With extraordinary intimacy and precision, Sales captures what it feels like to be a girl in America today.*From Montclair to Manhattan and Los Angeles, from Florida and Arizona to Texas and Kentucky, Sales crisscrossed the country, speaking to more than two hundred girls, ages thirteen to nineteen, and*documenting a massive change in the way girls are growing up, a phenomenon that transcends race, geography, and household income.*American Girls provides a disturbing portrait of the end of childhood as we know it and of the inexorable and ubiquitous experience of a new kind of adolescence-one dominated by new social and sexual norms, where a girl's first crushes and experiences of longing and romance occur in an accelerated electronic environment; where issues of identity and self-esteem are magnified and transformed by social platforms that provide instantaneous judgment. What does it mean to be a girl in America in 2016? It means coming of age online in a hypersexualized culture that has normalized extreme behavior, from pornography to the casual exchange of nude photographs; a culture rife with a virulent new strain of sexism and a sometimes self-undermining notion of feminist empowerment; a culture in which teenagers are spending so much time on technology and social media that they are not developing basic communication skills. From beauty gurus to slut-shaming to a disconcerting trend of exhibitionism, Nancy Jo Sales provides a shocking window into the troubling world of today's teenage girls.*

Provocative and urgent, American Girls is destined to ignite a much-needed conversation about how we can help our daughters and sons negotiate unprecedented new challenges.

Editorial Reviews

The New York Times Book Review - Anna North

Too often, discussions of teenagers exclude teenagers themselves, and it's clear that Sales has gone to great pains to listen to her subjects and to earn their trust. These girls have a lot to say not just about the apps on their phones but also about beauty, gender, race and class, and the book is at its most fascinating when they chat among themselves, sometimes as though Sales isn't even there.

*Assignment*:
According to the description of American Girls above, what were the ages of the more than two hundred girls Sales spoke to?

*Stored data*:
{"formula": "rhombohedral Rb4KTl3Br8", "sg": "R-3m", "xc": "r2SCAN+SOC", "spin-splitting energy ΔE (VB) [meV]": 0.00, "linear-in-k valence-band spin-splitting parameter [eV Å]": 0.00, "CB spin splitting [meV]": 0.00, "spin-splitting coefficient α_CB [eV Å]": 0.00}
{"formula": "tetragonal LiAg2PS4", "sg": "I-4", "xc": "r2SCAN+SOC", "spin-splitting energy ΔE (VB) [meV]": 20, "CB spin splitting [meV]": 0.00}
{"formula": "BaSrZr2O6", "sg": "P4/mmm", "xc": "r2SCAN+SOC", "spin-splitting energy ΔE (VB) [meV]": 0.00, "linear-in-k valence-band spin-splitting parameter [eV Å]": 0.00, "spin-orbit split-off energy of the conduction band [eV]": 0.080, "CB spin splitting [meV]": 0.00, "spin-splitting coefficient α_CB [eV Å]": 0.00}
{"formula": "MgZrO3", "sg": "R-3", "xc": "r2SCAN+SOC", "spin-splitting energy ΔE (VB) [meV]": 0.00, "linear-in-k valence-band spin-splitting parameter [eV Å]": 0.00, "CB spin splitting [meV]": 0.00, "spin-splitting coefficient α_CB [eV Å]": 0.00}
{"formula": "rhombohedral KNa2BiCl6", "sg": "R3", "xc": "r2SCAN+SOC", "spin-splitting energy ΔE (VB) [meV]": 19, "CB spin splitting [meV]": 41}
{"formula": "WMo3Te6Se2", "sg": "P-6m2", "xc": "r2SCAN+SOC", "spin-splitting energy ΔE (VB) [meV]": 14, "CB spin splitting [meV]": 18}
{"formula": "Cs2Y2ZrS6", "sg": "C2/m", "xc": "r2SCAN+SOC", "spin-splitting energy ΔE (VB) [meV]": 0.00, "linear-in-k valence-band spin-splitting parameter [eV Å]": 0.00, "CB spin splitting [meV]": 0.00, "spin-splitting coefficient α_CB [eV Å]": 0.00}
{"formula": "Pb3UO6", "sg": "Pnma", "xc": "r2SCAN+SOC", "spin-splitting energy ΔE (VB) [meV]": 0.00, "linear-in-k valence-band spin-splitting parameter [eV Å]": 0.00, "CB spin splitting [meV]": 0.00, "spin-splitting coefficient α_CB [eV Å]": 0.00}
{"formula": "triclinic CsAsBrF3", "sg": "P-1", "xc": "r2SCAN+SOC", "spin-splitting energy ΔE (VB) [meV]": 0.00, "linear-in-k valence-band spin-splitting parameter [eV Å]": 0.00, "CB spin splitting [meV]": 0.00, "spin-splitting coefficient α_CB [eV Å]": 0.00}
{"formula": "triclinic CaCdP2O7", "sg": "P-1", "xc": "r2SCAN+SOC", "spin-splitting energy ΔE (VB) [meV]": 0.00, "linear-in-k valence-band spin-splitting parameter [eV Å]": 0.00, "CB spin splitting [meV]": 0.00, "spin-splitting coefficient α_CB [eV Å]": 0.00}
{"formula": "orthorhombic ammonium beryllium phosphate", "sg": "Pna21", "xc": "r2SCAN+SOC", "spin-splitting energy ΔE (VB) [meV]": 0.00, "CB spin splitting [meV]": 0.00}
{"formula": "monoclinic CaGaF5", "sg": "C2/c", "xc": "r2SCAN+SOC", "spin-splitting energy ΔE (VB) [meV]": 0.00, "linear-in-k valence-band spin-splitting parameter [eV Å]": 0.00, "CB spin splitting [meV]": 0.00, "spin-splitting coefficient α_CB [eV Å]": 0.00}
{"formula": "orthorhombic FrK4I5", "sg": "Immm", "xc": "r2SCAN+SOC", "spin-splitting energy ΔE (VB) [meV]": 0.00, "linear-in-k valence-band spin-splitting parameter [eV Å]": 0.00, "CB spin splitting [meV]": 0.00, "spin-splitting coefficient α_CB [eV Å]": 0.00}
{"formula": "TaO(PO4)", "sg": "Pnma", "xc": "r2SCAN+SOC", "spin-splitting energy ΔE (VB) [meV]": 0.00, "linear-in-k valence-band spin-splitting parameter [eV Å]": 0.00, "CB spin splitting [meV]": 0.00, "spin-splitting coefficient α_CB [eV Å]": 0.00}
{"formula": "C6H4ClCu2N5", "sg": "Cc", "xc": "r2SCAN+SOC", "spin-splitting energy ΔE (VB) [meV]": 20, "CB spin splitting [meV]": 0.00}
{"formula": "monoclinic C11H17NO", "sg": "C2", "xc": "r2SCAN+SOC", "spin-splitting energy ΔE (VB) [meV]": 0.00, "CB spin splitting [meV]": 0.00}
{"formula": "orthorhombic bismuth tungstate", "sg": "Cmc21", "xc": "r2SCAN+SOC", "spin-splitting energy ΔE (VB) [meV]": 7, "CB spin splitting [meV]": 290}
{"formula": "orthorhombic TlThCl5", "sg": "Immm", "xc": "r2SCAN+SOC", "spin-splitting energy ΔE (VB) [meV]": 0.00, "linear-in-k valence-band spin-splitting parameter [eV Å]": 0.00, "CB spin splitting [meV]": 0.00, "spin-splitting coefficient α_CB [eV Å]": 0.00}
{"formula": "orthorhombic tin(II) carbonate", "sg": "Pnma", "xc": "r2SCAN+SOC", "spin-splitting energy ΔE (VB) [meV]": 0.00, "linear-in-k valence-band spin-splitting parameter [eV Å]": 0.00, "CB spin splitting [meV]": 0.00, "spin-splitting coefficient α_CB [eV Å]": 0.00}
{"formula": "monoclinic SrTa2S6", "sg": "C2/m", "xc": "r2SCAN+SOC", "spin-splitting energy ΔE (VB) [meV]": 0.00, "linear-in-k valence-band spin-splitting parameter [eV Å]": 0.00, "CB spin splitting [meV]": 0.00, "spin-splitting coefficient α_CB [eV Å]": 0.00}
{"formula": "triclinic NbCl4F", "sg": "P-1", "xc": "r2SCAN+SOC", "spin-splitting energy ΔE (VB) [meV]": 0.00, "linear-in-k valence-band spin-splitting parameter [eV Å]": 0.00, "CB spin splitting [meV]": 0.00, "spin-splitting coefficient α_CB [eV Å]": 0.00}
{"formula": "monoclinic barium magnesium disilicate", "xc": "r2SCAN+SOC", "spin-splitting energy ΔE (VB) [meV]": 0.00, "linear-in-k valence-band spin-splitting parameter [eV Å]": 0.00, "CB spin splitting [meV]": 0.00, "spin-splitting coefficient α_CB [eV Å]": 0.00}
{"formula": "rhombohedral LiPaCS", "sg": "R-3m", "xc": "r2SCAN+SOC", "spin-splitting energy ΔE (VB) [meV]": 0.00, "linear-in-k valence-band spin-splitting parameter [eV Å]": 0.00, "CB spin splitting [meV]": 0.00, "spin-splitting coefficient α_CB [eV Å]": 0.00}
{"formula": "CsPaCl14", "sg": "P1", "xc": "r2SCAN+SOC", "spin-splitting energy ΔE (VB) [meV]": 13, "linear-in-k valence-band spin-splitting parameter [eV Å]": 0.10, "CB spin splitting [meV]": 18, "spin-splitting coefficient α_CB [eV Å]": 0.09}
{"formula": "orthorhombic Cd2OS", "sg": "Pnma", "xc": "r2SCAN+SOC", "spin-splitting energy ΔE (VB) [meV]": 0.00, "linear-in-k valence-band spin-splitting parameter [eV Å]": 0.00, "CB spin splitting [meV]": 0.00, "spin-splitting coefficient α_CB [eV Å]": 0.00}
{"formula": "orthorhombic KTaV2O8", "sg": "Pnma", "xc": "r2SCAN+SOC", "spin-splitting energy ΔE (VB) [meV]": 0.00, "linear-in-k valence-band spin-splitting parameter [eV Å]": 0.00, "CB spin splitting [meV]": 0.00, "spin-splitting coefficient α_CB [eV Å]": 0.00}
{"formula": "α'-strontium orthosilicate", "sg": "Pnma", "xc": "r2SCAN+SOC", "spin-splitting energy ΔE (VB) [meV]": 0.00, "linear-in-k valence-band spin-splitting parameter [eV Å]": 0.00, "CB spin splitting [meV]": 0.00, "spin-splitting coefficient α_CB [eV Å]": 0.00}
{"formula": "trigonal RaSr2Po3", "sg": "P-3m1", "xc": "r2SCAN+SOC", "spin-splitting energy ΔE (VB) [meV]": 0.00, "linear-in-k valence-band spin-splitting parameter [eV Å]": 0.00, "CB spin splitting [meV]": 0.00, "spin-splitting coefficient α_CB [eV Å]": 0.00}
{"formula": "NaTlCl2", "sg": "R-3m", "xc": "r2SCAN+SOC", "spin-splitting energy ΔE (VB) [meV]": 0.00, "linear-in-k valence-band spin-splitting parameter [eV Å]": 0.00, "CB spin splitting [meV]": 0.00, "spin-splitting coefficient α_CB [eV Å]": 0.00}
{"formula": "tetragonal NaCaHCl2", "sg": "P4/nmm", "xc": "r2SCAN+SOC", "spin-splitting energy ΔE (VB) [meV]": 0.00, "linear-in-k valence-band spin-splitting parameter [eV Å]": 0.00, "CB spin splitting [meV]": 0.00, "spin-splitting coefficient α_CB [eV Å]": 0.00}
{"formula": "BiCuS2", "sg": "Pnma", "xc": "r2SCAN+SOC", "spin-splitting energy ΔE (VB) [meV]": 0.00, "linear-in-k valence-band spin-splitting parameter [eV Å]": 0.00, "CB spin splitting [meV]": 0.00, "spin-splitting coefficient α_CB [eV Å]": 0.00}
{"formula": "monoclinic Cs2LaBiS4", "sg": "P2/m", "xc": "r2SCAN+SOC", "spin-splitting energy ΔE (VB) [meV]": 0.00, "linear-in-k valence-band spin-splitting parameter [eV Å]": 0.00, "CB spin splitting [meV]": 0.00, "spin-splitting coefficient α_CB [eV Å]": 0.00}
{"formula": "HfTaC2", "sg": "P4/nmm", "case": "(100) surface, 9.6 Å film", "xc": "LDA", "density of states within about 0.2 eV of the Fermi level [states/eV per atom]": 0.361}
{"formula": "WMoGe4", "sg": "Cmmm", "case": "(010) surface, 8.2 Å film", "xc": "HSE06", "work function [eV]": 4.45}
{"formula": "BaCaMgAu2", "sg": "I-4m2", "case": "substitutional Cd on the Mg site, 1 of 5 replaced", "xc": "AM05", "density of states within about 0.4 eV of the Fermi level [states/eV per atom]": 0.620}
{"formula": "Zr6N2O", "sg": "Pnnm", "case": "(001) surface, 19.5 Å film", "xc": "PBEsol", "work function [eV]": 3.07}
{"formula": "MnCo2Ga3", "sg": "P4/mmm", "case": "(110) surface, d_slab = 3.9 Å", "xc": "PBEsol+DMFT", "largest lasting moment of a d shell in the paramagnet [μB]": 3.539, "largest instantaneous moment of a d shell [μB]": 3.684}
{"formula": "ZrV4Ru5", "sg": "P4/mmm", "xc": "HISS", "density of states within about 0.4 eV of the Fermi level [states/eV per atom]": 0.699}
{"formula": "H4MnAs3NS6", "sg": "R3", "xc": "r2SCAN", "largest spin moment on one atom [μB]": 4.441}
{"formula": "CaCuBi", "sg": "P4/nmm", "case": "substitutional Sb on the Bi site, 1 of 8 replaced", "xc": "PBEsol", "substitution energy [eV]": -0.51}
{"formula": "VPd3", "sg": "Pm-3m", "case": "Ni substituting for Pd, 1 in 24", "xc": "PBEsol", "density of states within about 0.4 eV of the Fermi level [states/eV per atom]": 1.002, "spin polarisation near the Fermi level [%]": 76.80, "net spin moment of the cell [μB]": 9.504, "largest spin moment on one atom [μB]": 1.393}
{"formula": "MgZrPdZn", "sg": "F-43m", "case": "(110) surface, d_slab = 4.6 Å", "xc": "WC", "work function [eV]": 3.38}
{"formula": "ZnIn8", "sg": "I4/mmm", "case": "(101) surface, d_slab = 8.2 Å", "xc": "mBEEF", "remark": "doubtful", "density of states within about 0.2 eV of the Fermi level [states/eV per atom]": 0.397}
{"formula": "Nb10Sn7", "sg": "P-31m", "case": "Cd substituting for Sn (6-fold site), 1 in 14", "xc": "r2SCAN", "density of states within about 0.4 eV of the Fermi level [states/eV per atom]": 0.550}
{"formula": "ZrSnS3Se", "sg": "Pmn21", "case": "neutral Sn interstitial, 24-atom cell, from the pure elements", "xc": "SevenNet-0+D3(BJ) (machine-learned potential)", "remark": "doubtful: the cells may differ in a second way, such as a distortion that only some of them made, so their differences needn't come from the stated change", "formation energy [eV]": 0.20}
{"formula": "ZrTiAg", "sg": "P4/nmm", "case": "(101) surface, 9.7 Å film", "xc": "r2SCAN+D3(BJ)-ATM", "work function [eV]": 3.76}
{"formula": "KInTe2", "sg": "I4/mcm", "case": "(100) surface, 12.8 Å film", "xc": "PBEsol", "theoretical smallest direct gap [eV]": 1.350}
{"formula": "Pb2HgO2Cl2", "sg": "C2/m", "case": "(010) surface, d_slab = 5.8 Å", "xc": "HSE06", "ionization energy [eV]": 6.44}
{"formula": "TiAuZn2", "case": "(110)-oriented slab, approximately 9 Å thick, with Ag on the outermost Zn sites", "xc": "vdW-DF2", "work function [eV]": 4.84}
{"formula": "TiNbAlC", "sg": "P-3m1", "case": "substitutional Hf on the Ti site, 25% Hf-doped", "xc": "PBEsol", "density of states within about 0.4 eV of the Fermi level [states/eV per atom]": 0.346}
{"formula": "Ti2InN MAX phase", "case": "substitutional Zr on the Ti site, 1 of 16 replaced", "xc": "HSE06", "density of states within about 0.4 eV of the Fermi level [states/eV per atom]": 0.388}
{"formula": "CsBr3", "sg": "R-3m", "xc": "HSE06", "theoretical band gap [eV]": 3.31}
{"formula": "Pb7S2Se2Te3", "sg": "P-1", "xc": "r2SCAN-L", "remark": "doubtful: it includes the strain energy of another functional's geometry", "formation energy [eV per atom]": -0.59}
{"formula": "ordered Ga0.375Al0.625As0.5Sb0.5", "sg": "R3m", "case": "substitutional Si on the Sb site (site 4 of 4), 1 of 12 replaced", "xc": "SevenNet-0 (machine-learned potential)", "substitution energy [eV]": 0.66}
{"formula": "NiFe", "sg": "I41/amd", "case": "(110) surface, d_slab = 9.9 Å", "xc": "HSE12s", "theoretical band gap [eV]": 0.00}
{"formula": "ordered In0.2Ga0.6Al0.2P", "sg": "Imm2", "xc": "PET-MAD-S 1.6 (machine-learned potential)", "elastic Debye temperature [K]": 402.6}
First-principles data

Q: What does DFT (r2SCAN) give for the B4Cr3 (121) surface (Immm, #71)?
A: The surface energy is 2.55 J/m².

Task: estimate the r2SCAN+rVV10 result for SbB3O6 (P212121).
Answer: mean surface energy of the equilibrium shape 0.40 J/m², share of the equilibrium shape on its main form of face 62 %, flatness of the equilibrium shape 1.02, elongation of the equilibrium shape 2.09, sphericity of the equilibrium shape 0.82 and formation energy of a 5 nm particle -2.207 eV per atom

Task: estimate the r2SCAN+rVV10 result for LaRbSe4TlY (P2/m, #10).
Answer: density 5.60 g/cm³, energy above competing phases 5 meV/atom and cohesive energy 4.66 eV/atom

Task: estimate the DFT (r2SCAN) result for the O7Pt2Sr3 (100) surface (Cmc21, #36).
Answer: ionization potential 2.92 eV

Task: estimate the DFT (r2SCAN) result for the BaGe2La2ORu2 (001) surface (P4/nmm, #129).
Answer: surface energy 0.40 J/m²

Task: estimate the DFT (r2SCAN) result for the Ni3Sc (021) surface (Pmc21, #26).
Answer: surface energy 2.04 J/m²

Measurements on Dy2O3 (Ia-3) find a shear modulus of 65 GPa (ceramic, 298 K, extrapolated to zero porosity) and a Young's modulus of 170.5 GPa (ceramic, pore-free).
Task: estimate the DFT (r2SCAN) result for Dy2O3 (R-3m, #166) (no spin).
Answer: shear modulus 33.3 GPa and Young's modulus 92.8 GPa

Q: What does hybrid DFT (HSE06) give for N2TeZr2 (P63/mmc, #194)?
A: The volume is 16.5 Å³ per atom.

Q: What does DFT (r2SCAN) give for GaNi3Si5 (Imm2, #44)?
A: The shear modulus is 79 GPa and the Young's modulus is 204 GPa.

Q: What does DFT (r2SCAN) give for Ca4Na6O26S6 (P1, #1)?
A: The volume is 12.7 Å³ per atom.

Q: What does DFT (r2SCAN) give for BEuO3 (P21/m, #11) (remark: the magnetic order is undecided)?
A: The largest atomic moment is 6.00 μB, the magnetisation is 0.00 T and the lead of parallel spins over the best other order is -1 meV per magnetic atom.

Task: estimate the hybrid DFT (HSE06) result for Al8CuLi7O16 (R-3m, #166).
Answer: computed band gap 4.32 eV

Task: estimate the DFT (r2SCAN) result for the CoGeLuO5 (120) surface (Pbam, #55) (no spin) (remark: perhaps lowered by a distortion).
Answer: surface energy 1.82 J/m²

Task: estimate the DFT (r2SCAN) result for the (311) surface of Y2MgSe4 (Fd-3m).
Answer: surface energy 0.68 J/m²

Task: estimate the DFT (r2SCAN) result for Bi7CaO32V8 (P1, #1) (gap: HSE06, wavelength: 589, thickness: 500).
Answer: computed Kane energy of the transition across the least direct gap 0.02 eV

Q: What does r2SCAN+rVV10 give for AsS6Ta3 (P6322, #182)?
A: The density is 7.22 g/cm³, the energy above competing phases is 85 meV/atom, the cohesive energy is 5.66 eV/atom and the states at Fermi level is 0.06 per eV per atom.

Task: estimate the DFT (r2SCAN) result for ReV4 (I4/m, #87).
Answer: bulk modulus 231 GPa

Q: What does the study of a defect in DD-RSH-CAM (with r2SCAN's lattice and size correction) give for interstitial H in Ba2B4Se13 (P21/c)?
A: The defect's donor level by DD-RSH-CAM, below the conduction-band bottom is 1.74 eV, the defect's acceptor level by DD-RSH-CAM, above the valence-band top is 1.09 eV, the defect's deepest level by DD-RSH-CAM, from the nearer band edge is 1.09 eV and the formation energy of interstitial H⁺ at the valence-band top, from H2 gas, by DD-RSH-CAM is 0.30 eV.

Experiment gives Bi2S3 (phase not stated) a band gap of 1.3 eV (direct, approximate).
Task: estimate the r2SCAN+rVV10 result for Bi2S3 (P-3c1, #165).
Answer: computed band gap 1.17 eV

Q: What does hybrid DFT (HSE06) give for Cs2O3W (Immm, #71)?
A: The computed band gap is 0.00 eV.

Q: What does HSEsol give for Hf2O6Ti (C2/c, #15)?
A: The computed least direct gap is 5.06 eV, the computed band gap with spin-orbit coupling is 5.04 eV, the density is 8.59 g/cm³ and the energy above competing phases is 51 meV/atom.

Q: What does r2SCAN+rVV10 give for BeIn2Li2Mg3Te8 (C2, #5)?
A: The volume is 31.4 Å³ per atom.

Q: What does DFT (r2SCAN) give for the (010) surface of SmAu4Si2 (Cmmm)?
A: The work function is 4.30 eV.

Experimentally, Ca5Si3 (I4/mcm) has a formation enthalpy of -442.4 kJ/mol (powder, 298 K, Knudsen effusion mass spectrometry and microbalance).
Task: estimate the DFT (r2SCAN) result for Ca5Si3 (I4/mcm, #140).
Answer: energy of formation -0.56 eV per atom

Task: estimate the DFT (r2SCAN) result for Cu6O8Pt (Immm, #71).
Answer: bulk modulus 133 GPa

Q: What does DFT (r2SCAN) give for Al8N8Sn5 (P3m1, #156)?
A: The energy of formation is -1.17 eV per atom.

Task: estimate the DFT (r2SCAN) result for Ac4O5S3Sr2 (R-3m, #166).
Answer: density 6.74 g/cm³ and cohesive energy 6.11 eV/atom

Q: What does r2SCAN+rVV10 give for the Li3NaSe3TeTi (101) surface (P21, #4)?
A: The surface energy is 0.32 J/m².

Q: What does r2SCAN+rVV10 give for O6SbTiY (P312, #149)?
A: The density-of-states mass of the electrons is 1.27 mₑ, the density-of-states mass of the holes is 14.13 mₑ, the electrons' least distance to the next band, among the states near their edge is 0.60 eV, the electron mass in the lightest direction is 0.87 mₑ, the electron mass in the heaviest direction is 3.49 mₑ and the distance from the electrons' edge to the other spin's is 0.00 eV.

Q: What does DFT (r2SCAN) give for the (001) surface of YAlO3 (C2/c)?
A: The semilocal electron affinity is 1.14 eV and the semilocal ionisation energy is 7.12 eV.

Task: estimate the r2SCAN (on a learned potential's structures, which DFT didn't relax again where its forces were small, with any size correction from that potential's own relaxations) result for orthorhombic GaLaO3 (ion: O, by: vacancy, directions: 3) (remark: here with no correction for the supercell's size).
Answer: migration barrier for O by vacancies in all three directions 0.44 eV

Q: What does DFT (r2SCAN) give for RbSc2B2O2 (P-6m2)?
A: The net moment is 0.00 μB per atom.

*Answer to this task*:
They were thirteen to nineteen.